SaaS slows, but far less than peers

As we reported yesterday, SaaS has resisted the slowdown better than we’d have expected when it comes to venture capital raised.

According to Carta data, SaaS startups using the platform raised a total of $1.04 billion in Series A deals, only 38% less than in Q4 2021 ($1.70 billion). For comparison, health tech Series A funding was down 64%, falling from $1.03 billion to $370 million.

The decline is even less pronounced for seed-stage SaaS deal-making, which “only” fell by 18% quarter on quarter. Seed deal volume for biotech was down 72% over the same period, which shows that SaaS is comparatively resisting the slowdown quite well, in a segment that is typically quite revealing of things to come.

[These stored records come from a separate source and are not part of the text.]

First-principles data

We ran r2SCAN meta-GGA on a neutral missing La atom in tetragonal GaIr4La2As3 (space group No. 115) (30-atom supercell) and found that its N(E) within ~0.4 eV of EF is 0.489 states/eV per atom.

When trigonal Ag3Rh2Mg4(10-10) surface (space group No. 164) (d_slab = 15.4 Å) is calculated with DFT (PBEsol), the surface energy σ is 1.5 J m⁻².

We ran HSE06+D3(BJ) on a Nb substitutional on Hf (site 1 of 3) in monoclinic VHf3S8 (space group No. 10) (1 of 6 replaced) and found that its N(E) within ~0.4 eV of EF is 0.179 states/eV per atom, its spin polarization near the Fermi level is 64.88 %, its M_tot per cell is 2.928 μ_B and its largest local spin magnetic moment μ_spin is 1.235 μ_B.

When trigonal Cu4NiCo7 (space group No. 156) is calculated with MACE-MPA-0 (machine-learned potential), the compression modulus is 168 GPa.

When a S substitutional on O in monoclinic AgNCO (space group No. 11) (1 of 8 replaced) is calculated with rVV10 (remark: doubtful: it relaxed to a cell whose proportions differ from the given one's by over 8%), the computed largest spacing between adjacent energy levels near the Fermi level is 1.443 eV and the computed energy gap between occupied and unoccupied states is 1.443 eV.

When monoclinic Ta2S3(110) surface (space group No. 11) (d_slab = 11.4 Å) is calculated with GAM, the ionisation energy is 3.5 eV.

We ran DFT (PBEsol) on triclinic PdCuTa10 (space group No. 2) and found that its N(E) within ~0.4 eV of EF is 0.819 states/eV per atom, its G_VRH is 64.58 GPa, its VRH-averaged elastic modulus E is 175.6 GPa, its max. Γ phonon freq. (computed cell) is 184.2 cm-1, its Ta5Cu–Ta5Pd mixing energy (C2/m endmembers as reference) is 6.147 meV per atom and its ν (Hill average) is 0.360.

When neutral antisite Au on the Ga sublattice (site 2 of 2) in tetragonal Ga3AuSc4 (space group No. 123) (32-atom supercell, referenced to the pure elements) is calculated with DFT (PBEsol) (remark: doubtful), the E_form is -0.5 eV.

{"compound": "monoclinic LaPO4", "space_group": "P2_1/c", "system": "on the r2SCAN structure", "method": "LC-ωPBE", "calculated energy band gap [eV]": 13.22, "experimental value": "band gap 8.7 eV"}
{"compound": "monoclinic NbSe3", "space_group": "P2_1/m", "method": "r2SCAN+D3", "stiffness matrix element C33 [GPa]": 94.6, "stiffness matrix element C44 [GPa]": 33.8, "stiffness matrix element C66 [GPa]": 19.3}
{"compound": "orthorhombic SbSeI", "space_group": "Pnma", "system": "on the r2SCAN+rVV10 structure", "method": "r2SCAN+rVV10 with independent particles and HSE06's gap, where absorption reaches 1 per μm", "remark": "by direct transitions alone, 0.11 eV above the indirect gap", "calculated optical band gap [eV]": 2.10, "experimental value": "band gap 1.61 eV (SbSI type)"}
{"compound": "chalcopyrite AgGaSe2", "space_group": "I-42d", "method": "AM05", "bulk modulus B [GPa]": 57, "experimental value": "bulk modulus 59.8 GPa (chalcopyrite)"}
{"compound": "3C-SiC", "space_group": "F-43m", "method": "RPBE", "formation energy per atom [eV atom⁻¹]": -0.16, "experimental value": "formation enthalpy -65.3 kJ/mol (β, cubic, 298 K)"}
{"compound": "orthorhombic Pb4V2O4(Se2O5)(SeO3)4", "space_group": "Fdd2", "method": "r2SCAN0", "calculated minimum direct energy gap [eV]": 4.67}
{"compound": "MnP-type PtGe", "space_group": "Pnma", "method": "MS2", "atomic volume [Å³/atom]": 16.0, "experimental value": "volume 16.08 Å³/atom (diffraction)"}
{"compound": "monoclinic AlCl3", "space_group": "C2/m", "method": "r2SCAN0", "unit-cell parameter a [angstrom]": 5.937, "length of lattice vector b [angstrom]": 10.280, "lattice parameter c [angstrom]": 6.377, "lattice parameter β [deg]": 107.46, "experimental value": "a = 5.914, b = 10.234, c = 6.148 Å (diffraction structure refinement, on the paper's own axes)"}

Ra₂ScWO₆ [Fm3̄m, cubic] was studied in r2SCAN, where its cell length a equals 8.284 Å. A neutral vacant selenium site (Va_Se) (site 4 of 4) in Hf₂TaS₂Se₄ [P3m1, trigonal] (36-atom cell, μ_i = μ_i(pure element)) was studied in mBEEF (remark: doubtful: it includes the strain energy of another functional's geometry), where its E_form equals 1.23 eV. FePdNi₆ [P6̄m2, hexagonal] was studied in r2SCAN, where its cell length a equals 5.047 Å and its unit cell dimension c equals 4.104 Å. The (100) surface of CrRu3 [Imm2] (8.0 Å film) was studied in r2SCAN+rVV10 (remark: doubtful: it includes the strain energy of another functional's geometry), where its surface energy σ equals 3.61 J/m2.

The data is even more telling if you take into account that there were only 68 SaaS seed rounds on Carta last quarter, down from 149 in Q4 2021. In other words, there was only a slight dip in dollar volume despite a much lower number of deals – hinting at valuations that were more than holding up at that stage.

However, it is in later stages that we’d expect to see the faster impact of public markets woes. Are early-stage SaaS startups simply enjoying a grace period before the correction trickles down? Maybe. But data from Silicon Valley Bank suggests that their late-stage peers may also be spared the worst of the changing market’s damage.